The teacher walks in, it’s me, here to share what it takes to build and sustain wealth from strategic planning.  I pull up the syllabus on the smart screen and walk through what we’ll accomplish together this semester.  Some in class are disappointed on the topics they see.  Unfortunately, trading virtual currencies and options, investing in SPACs, and day trading on your device are not part of this curriculum.  There are students (there always are) who are convinced that there is a shorter process to building wealth.  They grab their backpacks and leave class convinced they can do it better on their own.  A smaller group now remains in their seats, and we proceed with the course.

We begin by sharing a process all students, regardless of age and wealth, may use to get financially organized.  This includes listing out every account they own on an excel spreadsheet alongside its location and current value.  Once this is complete, they list out debts, including current interest rates, monthly payments, and years to a zero balance.  Next, the students are free to label each account with a job description and purpose.  Retirement, education, cash reserves, fun money, big ticket purchase, travel, etc.  It’s their money and they choose what to do with it.  What do you think they see?  Any redundancies or overlap?  A major cornerstone in getting financially organized has just been accomplished.  A light now shines on all that is owned and owed, highlighting the student’s priorities by simply following the math.  What grade might you give yourself as a student relative to your financial organization and readiness?

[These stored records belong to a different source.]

First-principles data

Compound  Symmetry  Case  experiment  Functional  Remark  Result
ordered Mg$_{0.5}$Zn$_{0.5}$O  R$\bar{3}$m  uniaxial [0001] strain of -3%  -  LDA  -  strain energy E$_s$ 7.733 meV atom⁻¹; σ (uniaxial, tension positive) -8.758 GPa
rhombohedral BiAlO$_3$  -  biaxially strained by -2% in the (0001) plane  -  r2SCAN  -  average volume per atom 10.7 Å³/atom
CaMg$_2$Bi$_2$  P$\bar{3}$m1  -  -  SevenNet-l3i5 (machine-learned potential)  -  Voigt–Reuss–Hill shear modulus 12.97 GPa; VRH Young's modulus 34.67 GPa; c$_{11}$ 51.24 GPa; c$_{12}$ 28.73 GPa; c$_{13}$ 25.65 GPa; c$_{33}$ 55.70 GPa
NaMnO2  P2/c  -  -  PBE+U  -  magnetization M 0.00 μB per atom
Ga$_5$AlN$_5$Sb  P3m1  -  -  PBE  -  calculated bandgap energy 0.00 eV
ordered NaTa$_{0.5}$Nb$_{0.5}$O$_3$  R3  -  -  r2SCAN  -  lattice constant a 5.481 Å; length of lattice vector c 13.70 Å; D$_{calc}$ 5.813 g/cc; mean nearest-neighbour (NN) spacing 2.006 Å; d$_{max}$ from Na to its first coordination shell 2.550 Å
NbV3O8  Cmmm  -  -  PBEsol  doubtful: it includes the strain energy of another functional's geometry  ΔH$_f$ -2.59 eV per atom
MnFe$_2$CuGe$_2$  P3m1  -  -  MACE-MPA-0 (machine-learned potential)  -  minimum optical phonon frequency ω$_{min}$ at the Γ point (imaginary modes negative) 80.51 cm-1
ordered Sn$_{0.125}$Si$_{0.875}$C  R3m  -  -  PET-OMAD-S+D3(BJ) (machine-learned potential)  without LO-TO splitting  highest optical phonon frequency at Γ 919 cm-1
CoPd  P$\bar{6}$m2  uniaxial [0001] strain of +0.75%  unstrained CoPd (alloy, Fm-3m): ordered moment 2 μB (for Co, neutron diffuse scattering)  PBE  -  N(E) within ~0.2 eV of E$_F$ 1.065 states/eV per atom; average electron speed at the Fermi level 3.269 10⁵ m/s; spin polarization near E$_F$ -74.45 %; largest atomic spin magnetic moment 2.049 μB; strain energy E$_s$ 0.689 meV atom⁻¹; σ (uniaxial, tension positive) 2.093 GPa
orthorhombic germanium monosulfide  -  -  band gap 1.69 eV (orthorhombic layered alpha-GeS, 0 K, optical absorption)  LDA  -  calculated bandgap energy 0.98 eV
ordered CdSnS$_{1.5}$Te$_{0.5}$  Pmmm  pressurized to 4 GPa  -  MS2  -  calculated bandgap energy 0.00 eV
CuGaSiO4  C2/m  -  -  PBEsol  -  calculated bandgap energy 0.21 eV
GeSSe  -  freestanding sheet, -1.5% in-plane biaxial strain  -  PBEsol  doubtful: the k-mesh, or the interpolation on it, may be too coarse  WF 5.69 eV
NbSe$_2$ (niobium diselenide)  -  freestanding sheet, +1.5% in-plane uniaxial strain perpendicular to the shortest lattice vector  -  optB88-vdW  -  WF 5.71 eV
SnWSe$_4$  P2/m  pressurized to 1 GPa  -  optB88-vdW  -  average volume per atom 24.5 Å³/atom
ZrNbW2N4  Pmm2  -0.5% biaxial strain in the (001) plane  -  r2SCAN  -  d$_{max}$ from N to its first coordination shell 2.283 Å; strain component in the direction normal to (001) 0.342 %
CdSe (cadmium selenide)  Fm$\bar{3}$m  -  CdSe (P63mc): volume 28.05 Å³/atom (diffraction)  LDA  -  average volume per atom 21.9 Å³/atom
Dy$_2$Hf$_2$O$_7$ pyrochlore  -  uniaxial [110] strain of +0.5%  -  PBEsol  -  average volume per atom 12.8 Å³/atom
SnS2  -  sheet  -  PBE  -  calculated bandgap energy 1.59 eV
Bi$_3$InS$_3$Se$_3$  R3m  -  -  LDA  -  ΔH$_f$ -0.40 eV per atom
ordered MoS$_{1.5}$Se$_{0.5}$  P3m1  uniaxial [1$\bar{1}$00] strain of +3%  -  LDA  doubtful: it includes the strain energy of another functional's geometry  strain energy E$_s$ 15.54 meV atom⁻¹
NiHfO$_3$  R3c  -  -  r2SCAN  doubtful  m$_h$* (harmonic average over directions) 4.421 m_e
hexagonal cadmium telluride  -  uniaxial [0001] strain of -1.5%  CdTe (P63mc): band gap 1.47 eV (film, UV-Vis absorption)  B3LYP  -  calculated bandgap energy 1.66 eV
MnFe$_2$Pt$_9$  P4/mmm  -  -  LDA  -  ΔH$_f$ -0.19 eV per atom
ordered WSe$_{1.25}$S$_{0.75}$  Cm  biaxially strained by -3.6% in the (100) plane  -  LDA  -  calculated E$_g$ (direct) 1.026 eV
In$_2$ZrN$_2$S$_2$  P$\bar{6}$m2  -  -  HSE06  -  calculated bandgap energy 0.18 eV
SrPbZr$_2$O$_6$  Pmm2  -  -  PBE  -  d$_{max}$ from O to its first coordination shell 2.137 Å
TaNbO4  P21/c  -3% uniaxial strain along [100]  -  r2SCAN  -  N(E) within ~0.4 eV of E$_F$ 0.395 states/eV per atom; strain energy E$_s$ 6.371 meV atom⁻¹; σ (uniaxial, tension positive) -5.396 GPa
Zn$_4$Ta$_2$O$_9$  P$\bar{3}$c1  biaxially strained by -0.5% in the (0001) plane  -  r2SCAN  -  average volume per atom 10.9 Å³/atom
CsKPdF6  F-43m  -  -  PBEsol  -  calculated E$_g$ (direct) 2.277 eV
ordered Cs$_{0.5}$Rb$_{1.5}$Se$_3$  Cm  -  -  PBEsol  -  lattice constant a 11.03 Å; unit-cell edge length b 7.696 Å; length of lattice vector c 7.810 Å; D$_{calc}$ 4.324 g/cc; mean nearest-neighbour (NN) spacing 2.818 Å; lattice angle β of the conventional cell 90.71 deg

Simulation summary

With PBE0-D3(BJ)/SMD//B3LYP-D4 with no outer waters, we obtain for the aqueous equilibrium [Sn(H2O)5]²⁺ + NH3 ⇌ [Sn(NH3)(H2O)5]²⁺ (remark: the same calculation in ωB97M-V/SMD missed its lab check; the method's mean absolute error on like measurements is 8.8 log units) a binding constant expressed as log10 K at 25 °C of 5.5.

With rev-vdW-DF2, we obtain for MoCp2Cl2 adsorbed on Mo(110) (remark: some starts fell apart, so it may be short-lived) a Mo–H bond length in the adsorbate of 1.79 Å, a d_max(C-H) within the adsorbate of 1.26 Å and a d_max(Mo-Cl) within the adsorbate of 2.55 Å.

With RPA@PBEsol//r2SCAN+rVV10, we obtain for the reaction 1/2 F2(g) → F(surface) on initially bare Si0.5Ge0.5(100), with buckled dimers (p(2×2)), after adsorbing 1.6 F per nm² (surface unit cell of 1.23 nm²) (remark: r2SCAN+rVV10 missed its lab check on metals; one random arrangement of the alloy) a coverage-averaged reaction energy, 0 → this coverage of -4.42 eV.

Calculations on a silver substitutional (Ag(Si)) in Si (charge -2, spin 1/2, about C1 symmetry, nucleus: Si with 3 Si at 2.31 to 2.36 Å and 1 Ag at 2.40 Å, 3.79 Å from the atom with the most spin) with HSE06 (remark: the isotropic part lacks core polarization) yield an isotropic hyperfine constant a(²⁹Si) of -99.5 MHz and an anisotropic ²⁹Si hyperfine constant b (A∥ = a + 2b) of -16.2 MHz.

With r2SCAN, we obtain for (O2)_i in amorphous In–Ga–Zn–O (In:Ga:Zn = 3:1:1) (charge 0, as a triplet O2 molecule, with O bonded to no metal, and O bonded to In at 2.61 Å) (remark: a learned potential made the glass) a bond length d(O-O) of 1.215 Å, a maximum harmonic wavenumber ν̃_max of the defect atoms, host held fixed of 1487 cm⁻¹ and a mean QTAIM charge of those O atoms of -0.09 e.

With DD-r2SCAN, we obtain for an oxygen vacancy (V(O)) in baddeleyite (O2Zr) (O site surrounded by 4 Zr atoms averaging 2.21 Å away, m_tot(q = 0) = 0 μB, m_tot(q = -1) = 1 μB) (remark: such values missed their lab check) a Franck-Condon photoionization energy for electron release from charge -1 of 1.36 eV.

Calculations on carbon in an interstitial position (C(i)) in alpha-quartz O2Si (total magnetic moment 1 μB for q = +1 and 0 μB for q = 0) with HSE06 (remark: one charge is never the lowest (negative U); the same atoms are lower as another defect) yield a mass-weighted atomic displacement between the relaxed +1 and 0 charge states of 1.57 amu^½ Å and a largest atom displacement on changing charge state, +1/0 of 0.12 Å.

Calculations on an O atom (neighbours Zn at 1.96 Å (which has 4 O), In at 2.17 Å (6 O), In at 2.26 Å (6 O), In at 2.28 Å (6 O)) in amorphous In-Ga-Zn-O (In:Ga:Zn = 5:1:3) (defect-free, melt-quenched sample 1) with LAK ΔSCF on r2SCAN geometries (remark: not checked against measurements; a learned potential made the glass) yield a core-electron binding energy shift ΔCEBE of O 1s from the O mean in the defect-free film of -0.03 eV.

With r2SCAN, we obtain for an Mo atom dissolved interstitially in amorphous Ta2O5 (q = +6, E_F = E_g/2 above the VBM, average of the lowest-energy sites of all cells) (remark: not checked against measurements; a learned potential made the glass) an incorporation energy with respect to bulk Mo of -1.72 eV and an E_sol (ref. free Mo atom) of -7.33 eV.

Calculations on a hydrogen substitutional on nitrogen (H(N)) in beta-N4Si3 (N(2c) site on the threefold axis, neutral, off-center H, defect concentration 1 × 10²⁰ cm⁻³, directionally averaged) with r2SCAN + T-matrix and Boltzmann transport (remark: this method missed its lab check; this method makes the pure crystal's conductivity far too high; rough, as an atom is too loosely held to be harmonic) yield a κ_lat at 300 K with the defects modeled as pure mass disorder of 192 W/m·K and a phonon thermal conductivity at 300 K with defect-induced force-constant changes but no mass difference of 79.3 W/m·K.

With LAK on r2SCAN geometries, we obtain for an O atom (bonded to 1 In, 1 Ga and 2 Zn; 2.79 Å from the defect) at an O vacancy holding one H (charge -1; as H on metal; the missing O was bonded to 1 In, 1 Ga and 1 Zn; nearest metals Ga at 1.9 Å, Zn at 1.9 Å, In at 2.2 Å, In at 3.5 Å and Ga at 3.5 Å) in amorphous In-Ga-Zn-O (In:Ga:Zn = 2:1:2) (remark: such values missed their lab check; a learned potential made the glass; it may ionize in a larger cell; metals trap two of the electrons, and in HSE06 such forms are almost never as stable as charge +1) a ¹⁷O quadrupolar coupling constant C_Q of 3.40 MHz.

Calculations on monoclinic (P21/c) ZrO2 with Gd on 3.12% and Ga on 3.12% of cation sites and compensating vacancies on 1.56% of O sites (fully relaxed, single Zr30GdGaO63 SQS) with LDA (remark: not checked against measurements) yield a short lattice constant of the pseudocubic cell of 5.096 Å, an intermediate axis length of the pseudocubic unit cell of 5.175 Å and a largest pseudocubic lattice parameter of 5.250 Å.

The next assignment is to think about what really matters to you and those you care about.  What do you most hope to accomplish with your time and financial resources?  Do you have any fears or worries?  Three years from now you’re back in class, what has transpired personally and professionally for you to feel great about your progress?  How do you define what enough means to you?  These are not easy questions and often you can’t accurately answer them in one sitting.  It takes reflection and life to play out for you to gain clarity and ownership around what’s most important.  Take your time, there is no rush.  I’ll be here when you’re ready.

What’s been outlined above are the first steps to creating a strategic plan for your family.  It’s noteworthy in this 100-level class we didn’t’ begin with investment strategies and trading.  I believe there is tremendous value in personal financial organization and creating free space to think through all your possibilities first.  Slowing down and setting aside time deliberately to strategize is one of the largest value propositions a teacher may offer their students.  Many investors may make the mistake and open investment accounts without consideration to how their decisions tie back to other financial and life priorities.  Our approach, as counter initiative as it sounds, is planning and possibilities first, portfolios second.  Why is that?

Without reflecting on the full picture how can you successfully invest for the long term?  The answer is you cannot.  You need to understand cash reserves, liquidity, and rank your goals before a dollar is to be invested.  Without a plan in place first, how will you know how you are doing?  All these themes and more are like a wool sweater, sooner or later, all the threads connect.  Pull on one and you are pulling on them all.

The problem that investors experience as they sit in class is that this approach is really boring.  It’s easy to tune out and ignore the homework, putting it off to a later date.  Then something happens, good or bad, opportunity or threat, and an important decision is necessary.  Relating this decision back to your plan (that already exists) may reduce stress and provide choices as you contemplate your next steps.  All of this is made possible by having a plan (and planner) and doing your homework along the way.  This homework consists of thinking and talking out loud on a periodic basis with someone you trust.  This dialogue overtime allows you to clarify in your own words what you want from your investments and more importantly life.  It puts all events in perspective and leads to not reacting to the latest fire drill.  Rarely are any reactive decisions good decisions that stick long term.  You need time to process and think about where you are and where you most want to go.